Wednesday, May 2, 2012

The Martian Chronicles Complete 1980 Mini-Series Parts I-III

In what is arguably Rock Hudson's last major role, Ray Bradbury's most popular novel is . . . well . . . made into a television movie that Bradbury himself said was "just boring".  And that's what I thought about this mini-series at about fourteen years old when I saw it.  However, a kind of pastoral charm has attached itself to this work over time, sort of like finding an old stash of Quaaludes. 

Wednesday, April 4, 2012

78RPM Video Records - Yes, They Did Exist! - No, This Isn't An April Fools Joke - That's Why I'm Posting This On The 4th.

This video is from a website, TV Dawn.  The site has not been updated since 2007, and extended video taken from the handful of 78 RPM video records created between 1927 and the early 1930s are no longer for sale.  The video here is from a 2002 lecture by the engineer who recovered video from the records, and includes some scenes taken off the records.

The 78RPM video record, which was called Phonovision, was the brain child of the primary developer and inventor of British television, John Logie Baird.  He envisioned a home recording system for television from the very beginnings of the birth of television in the UK, and he got as far as a handful of experiments and proof-of-concept records. 
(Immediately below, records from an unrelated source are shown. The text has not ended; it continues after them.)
Approximate values from a learned model for possibly hypothetical materials (not calculations):

## Hf3Sn on amorphous SiO2
ML-r2SCAN results
remark: a learned potential made the glass
work of separation with slabs frozen at the interface geometry: 1.32 J m-2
Learned estimates of DFT results for possibly hypothetical materials (not calculations)

- In2Al2S3N2 [C2/m, No. 12]: ML-r2SCAN effective mass of electrons 0.34 m_0
- Se0.47Si0.38As0.15 glass: ML-HSE06 (remark: a learned potential made the glass) estimated gap without tail states 2.47 eV
- a-Al2O3 with a largely disordered LuV overlayer: ML-r2SCAN (remark: a learned potential made the glass) work of adhesion Wad for rigid separation 4.32 J/m²
- ordered Sr0.5Ca0.5SnAuF7 [P-1, No. 2], temp. 300 K: ML-r2SCAN lattice thermal conductivity κl in the absence of isotopic disorder 0.89 W/m-K
- (031)-oriented GaZnRuNi surface [Pmmm, No. 47]: ML-r2SCAN work function Φ 4.71 eV
- Sr4As2O(001) on top of ScAlN2(110) [wurtzite (10-10)], coincidence cell 2: ML-r2SCAN+rVV10 (remark: this method failed a lab check) separation work 1.19 J/m²
- ordered K2.5Na1.5Se3O11 [P-1, No. 2]: ML-r2SCAN clamped-ion dielectric permittivity ε(∞) 2.43
- a-Al0.6Zr0.4O1.03N0.44/GaN: ML-r2SCAN with hybrid band edges (remark: a learned potential made the glass; this method failed a lab check) conduction band offset (Al0.6Zr0.4O1.03N0.44 relative to GaN) 1.33 eV
- Te0.82Y0.18 glass: ML-r2SCAN with HSE06's shift (remark: a learned potential made the glass; this method failed a lab check) estimated Tauc gap 0.84 eV
- InZnLiS3 [R3m, No. 160]: ML-r2SCANh formation energy per atom -1.08 eV atom⁻¹
- a-HfSiO4 with a largely disordered Al3Lu overlayer, with 4.5 O/nm² at the interface: ML-r2SCAN (remark: a learned potential made the glass) work of adhesion Wad for rigid separation 2.30 J/m²
- B2H7N2 [Amm2]: ML-r2SCAN effective mass of electrons 1.24 m_0
- CdY5Te4 [I4/m, No. 87]: ML-r2SCAN electron-phonon resistivity at 300 K 53 μΩ cm
- La2Y2Ga3Ag2Ru [P4/mmm]: ML-r2SCAN estimated energy gap 0.00 eV
- Ga0.5In0.39Si0.11O1.55 glass: ML-r2SCAN+rVV10 (remark: a learned potential made the glass) energy of formation ΔEf -2.04 eV atom⁻¹
- Co(10-10) contact to 1L-SnSe2: ML-r2SCAN+rVV10 work of adhesion W_adh for rigid separation 4.91 J/m²
- ordered MgSe0.2S0.8 [I4/mmm, No. 139], substitutional P on the S site, under the most favorable growth conditions for the defect: ML-r2SCAN with HSE06 band edges (remark: further charges may be stable) formation energy with the Fermi level at midgap 0.67 eV
- Cu4PtZr [P4/mmm, No. 123]: ML-r2SCAN+rVV10 B0 174 GPa
- VCd2N3 [Cmc21, No. 36], N self-interstitial: ML-HSE06 (remark: further charges may be stable) (+/0) CTL above the VBM 1.29 eV
- (10-1)-oriented Cu2O surface [P21/m, No. 11]: ML-r2SCAN work function Φ 5.03 eV
- Au13Ag3 [Amm2, No. 38]: ML-r2SCAN estimated energy gap 0.00 eV
- AgNa3O2 [Ibam, No. 72], substitutional Sr on the Na site: ML-HSE06 (remark: further charges may be stable) (+/0) CTL above the VBM 2.08 eV
- Mo2InCuO8 [C2/c, No. 15], substitutional F on the O site: ML-HSE06 (remark: further charges may be stable) (+/0) CTL above the VBM 0.82 eV
- (100)-oriented BiSbO4 surface [C2/c, No. 15]: ML-r2SCAN+rVV10 VBM depth below vacuum 5.65 eV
Machine-learning estimates

With ML-r²SCAN+rVV10 with HSE06 band edges, we obtain for the cubic NaBr(100)/tetragonal LaOF(101) interface a VBM of the film relative to the substrate of -0.03 eV.
Calculations on a (101̄1)-oriented Pd₃S₂Si₄ surface (P6/mmm, no. 191) with ML-r²SCAN yield a surface formation energy of 0.58 J m-2.
With ML-r²SCAN, we obtain for BaCoRhBi₂ (I4̄m2, no. 119) a modulus of elasticity in shear of 21.1 GPa.
With ML-r²SCAN, we obtain for CsZn₂I₅ (P31m, no. 157) an incompressibility of 9.7 GPa.
With ML-r²SCAN, we obtain for the largely disordered AuZr–a-HfO₂ interface, interfacial oxygen 7 nm⁻² (remark: a learned potential made the glass; this method failed a lab check) a WF_eff of 3.89 eV.
Calculations on ZnSiAs2 (I212121) with ML-r²SCAN+rVV10 yield a mean linear CTE at 300 K of 6.2 10⁻⁶/K.
With ML-r²SCAN, we obtain for LaReN2 (I-42d) a plasma energy ħω_p of 1.62 eV.
Calculations on a neutral S vacancy in CsAgPbAs2S5 (P-1) (S-rich) with ML-r²SCAN yield a formation energy of 1.21 eV.
With ML-r²SCAN+rVV10, we obtain for a-LaPbHfOx (La:Pb:Hf = 47:40:13) (remark: a learned potential made the glass) an energy of formation ΔEf of -2.84 eV atom⁻¹.
With ML-r²SCAN+rVV10, we obtain for Cu(001) in contact with TaB(101) (CrB type) (remark: this method failed a lab check) a reversible work per unit area to separate the interface into two free surfaces of 3.68 J m-2.
Calculations on the (10-11) surface of Mn2Sn4HI12Br (P-31m) with ML-r²SCAN+rVV10 yield an E_vac − E_VBM of 5.93 eV.
With ML-r²SCAN on a learned potential's paths, we obtain for V_O migration in Sr₃NbAs₃O (Pnma, no. 62) (ion charge: -2, path: the easiest) a migration energy barrier of 1.65 eV.
Calculations on the GaAs(001)–Pd₃Sn interface with ML-r²SCAN yield a γ_int of 0.64 J m-2.
Calculations on Fe5O6F4 (P2/m) with ML-HSE yield an E_f of -1.89 eV atom⁻¹.
With ML-r²SCAN on a learned potential's paths, we obtain for Al migration by the interstitial mechanism in FeAl3N4 (Cm) (charge: 3, path: the easiest) a migration energy barrier of 1.10 eV.
Calculations on the (010) surface of LaCeScPN5 (Fmmm) with ML-r²SCAN yield a surface formation energy of 1.50 J m-2.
Neural-network predictions for materials that may not exist.

* MnMgLa<sub>2</sub>O<sub>6</sub> (#12): ML-r²SCAN+U energy offset of the next same-spin conduction band 0.26 eV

Another Interesting Invention Of Baird's

Here is a newspaper article from the Ogden Standard Examiner, March 5, 1927.  The article is in the middle of the left side page, titled "Black Light May Now Make War Impossible".

Wednesday, March 28, 2012

Lost Science Fiction - Probe - 1988 Asimov Created OSD (Original Super Dork)

A forgotten Asimov creation.  A dork with a company that does something high-techy plays with gadgets and solves unsolvable crimes with his Watson-like sidekick.  Here is the penultimate touchstone of the cyber-genius before getting the girl could pass the verisimilitude test. Great hair.  The show lasted 7 episodes as a mid-season replacement.  

Saturday, March 24, 2012

Dude, The Nazi's Had Television

Creepy. Very Very creepy. This German doc from the nineties shows a fairly sophisticated operation. The audience was primarily upper rank officers, bureaucrats and party insiders.  Berlin had numerous public television parlors, and several hundred privately owned sets.  What's creepiest here is the drooling host ranting about making deviants dance to a different tune for their supper, and the injured soldiers forced to perform, and talk about how great it is to dance with one leg.  Oh, and that happy vacation time thing they had going . . . crap.

Sunday, March 18, 2012

Quark Episode 2 1979

This Sci-Fi comedy was more than a decade ahead of its time. In the years just before the Sci-Fi Channel, this show lasted only 8 episodes and while it had a loyal following, myself among them, that following was small and there just wasn't the room in three hours prime-time with most markets offering around six channels.

Saturday, March 17, 2012

Dracula The Series 1990

From the era of complicated hair, cheaply built but design conscious sets, and slightly computerized special effects, a saga of Dracula foiled by those damn kids - the Van Helsing nephews.  The show was a Canadian production (the country that brought the world The Starlost), and was possibly the only English language show shot entirely in Luxembourg.

Sunday, November 16, 2008

Remaster Of X-1 The Old Die Rich, written by H. L. Gold

So for the first story I pick in more than a year its going to be something timely . . . and about time. Time, starvation, depression (the financial kind), yup perfect note to restart on. Written by H. L. Gold, The Old Die Rich follows the investigations of an actor and sometime P.I. who tries to discover why elderly people are turning up dead, starved to death, when they have bank books showing tens-of-thousands of dollars in their accounts.

He discovers a woman with an interesting scheme, and gets sent back in time to 1931 (note the bank clerk who says on May 15 of 1931, "this temporary recession is bound to abate, sound banking policies will see us through."). One side effect of this form of time travel leaves one with a hunger for more.

While not exactly a god of the golden age, H. L. Gold founded Galaxy Magazine, still regarded as one of the best fiction magazines of its or any time. Galaxy Magazine took Science Fiction in the direction sociology, phsychology and philosophy, paving the way for the fantasical and mind-bending writing of later decades.